> **What you are asked to do**:
Answer these questions from the blog post on Success Academy below.
(a) At which outlet does Richard Whitmire celebrate the news from Success Academy?
(b) According to the post, to what does the year in "Class of 2022" refer?
(c) How many schools does Moskowitz have, and how many students do they enroll?

> **Selected passage**:
■ ■ ■ ■ ■

Sunday, June 10, 2018

Success Academy: Much Ado About Almost Nothing

Richard Whitmire, a reliable booster for all things charter, is over at The 74, reliable reformy news-ish outlet, to celebrate news from Success Academy:

America’s most controversial — and possibly most successful — charter network leader, Eva Moskowitz, notched a major win Thursday, overseeing her first high school graduation ceremony at Success Academy, the class of 2022.

Class of 2022 is a coy way of referring to the year that these sixteen students will presumably graduate from college.

Yes, I said sixteen.

Anyway, Whitmire addresses the question suggested by that 2022. Will they actually make it to the finish line?

Impossible to say with certainty, of course, but based on my research of low-income, minority students going off to college, the odds of these 16 graduating seniors earning degrees are very high.

Sure. His argument is they've gotten into very selective schools with high graduation rates. He could be right.

But he also wants us to know that this is a huge deal, a big giant triumph for this poor little rich girl struggling against her critics:

Moskowitz is rarely one to resist settling scores with her many critics, including New York City Mayor Bill de Blasio, who once famously vowed to staunch her access to unused school buildings, or the union leaders who have thrown every weapon imaginable at her over the past dozen years. She appears to be achieving what they hold is impossible: successfully educating low-income minority children without first solving the ills of poverty. And she’s doing it at scale, not just with these 16 graduates. Her 46 schools enroll 15,500 students.

And that is as close as Whitmire comes to the facts that make this not quite so triumphant. Because Moskowitz isn't doing this at anything remotely resembling scale.

■ ■ ■ ■ ■

> **Given entries**:
Estimated by a model fitted to DFT

At the ML-HSE level, a defect pair of substitutional silicon on the arsenic site and substitutional potassium on the boron site in c-BAs shows a pair binding energy (K_B⁰ + Si_As⁻ -> (K_B-Si_As)⁻, positive means attraction) of 0.57 eV.

According to surrogate r²SCAN, germanium hopping between interstitial positions in corundum Al2O3 [R-3c, rhombohedral] (q = +2) has a migration barrier of 2.33 eV.

According to ML-HSE, a defect pair of a lithium interstitial and substitutional fluorine on the oxygen site in cuprite Cu2O has a pair binding energy (F_O⁻ + Li_i⁺ -> (F_O-Li_i)⁰, positive means attraction) of 0.95 eV.

At the ML-HSE level, a defect pair of substitutional silicon on the zinc site and substitutional silver on the zinc site in monoclinic ZnGaInO4 [P2/m, monoclinic] (an ordered alloy) shows a pair binding energy (neutral defects, positive means attraction) of 2.9 eV.

At the surrogate HSE level, a defect pair of substitutional titanium on the silicon site and substitutional lutetium on the carbon site in 4H-SiC [P6_3mc, hexagonal] (remark: shallow levels aren't counted) shows an acceptor ionization energy (0/−) of 2.19 eV.

At the ML-predicted HSE level, a vacancy of Al next to interstitial Be in wurtzite AlN [P63mc] shows a pair binding energy (V_Al⁰ + Be_i²⁺ -> (V_Al-Be_i)²⁺, positive means attraction) of 2.14 eV.

According to estimated HSE, a defect pair of substitutional sodium on the tin site and substitutional aluminum on the tin site in rutile SnO2 has a pair binding energy (Al_Sn⁻ + Na_Sn³⁻ -> (Al_Sn-Na_Sn)⁴⁻, positive means attraction) of -1.06 eV.

At the estimated HSE level, a defect pair of substitutional molybdenum on the gallium site and substitutional boron on the gallium site in GaN shows a pair binding energy (B_Ga⁰ + Mo_Ga⁺ -> (B_Ga-Mo_Ga)⁺, positive means attraction) of 0.26 eV.

At the ML-predicted HSE level, Li on Al's site next to interstitial Al in zinc-blende AlAs [F-43m] shows a pair binding energy (Fermi energy at the conduction band edge, positive means attraction) of 1.36 eV.

According to ML-predicted HSE, a defect pair of a strontium substitutional and a germanium substitutional in Si (remark: shallow levels aren't counted) has an ε(2+/+) − E_v of 0.1 eV.

At the estimated HSE level, a defect pair of substitutional niobium on the zinc site and substitutional chlorine on the tellurium site in ZnTe shows a pair binding energy (neutral defects, positive means attraction) of 1.38 eV.

At the surrogate HSE level, a defect pair of substitutional titanium on the hafnium site and substitutional niobium on the hafnium site in baddeleyite-type HfO2 (remark: shallow levels aren't counted) shows an E_c − ε(2−/3−) of 0.2 eV.

According to estimated HSE, tellurium-vacancy-assisted migration of tellurium-site oxygen in CdTe (q = 0) has a migration barrier of 1.71 eV.

At the ML-predicted HSE level, a defect pair of substitutional phosphorus on the silicon site and substitutional gallium on the hafnium site in zircon-type HfSiO4 (remark: shallow levels aren't counted) shows an ε(+/0) − E_v of 0.34 eV.

According to ML-HSE, a defect pair of substitutional lanthanum on the strontium site and substitutional germanium on the strontium site in tetragonal TiSrO3 (remark: shallow levels aren't counted) has an ε(3+/+) − E_v of 2.28 eV.

At the estimated HSE level, Ga on Mo's site next to Si on Mo's site in 2H-MoS2 [P63/mmc] (remark: shallow levels aren't counted) shows an ε(−/2−) − E_v of 0.53 eV.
Surrogate-model predictions

α-quartz SiO2, complex of iron in place of one silicon atom and substitutional gallium on the silicon sublattice by ML-predicted HSE06 → defect-pair binding energy for Fe_Si(0) + Ga_Si(-1) → Fe_Si–Ga_Si(-1) 0.32 eV
monoclinic ZrO2, extra, interstitial C atom beside a W atom occupying a Zr site by ML-HSE06 → neutral complex dissociation energy 1.7 eV
wurtzite GaN, nearest-neighbor pair of In on the Ga site and Cu on the Ga site by estimated HSE06 → association energy for Cu_Ga(-2) + In_Ga(0) → Cu_Ga–In_Ga(-2) -0.01 eV
HfO2 [P21/c], Ni in interstitial configuration, q = +3, monoclinic by ML-r2SCAN → hopping barrier for long-range diffusion 3.52 eV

■ ■ ■ ■ ■

> **Response area**:
(a) The 74.
(b) The year that the sixteen students will presumably graduate from college.
(c) 46 schools, enrolling 15,500 students.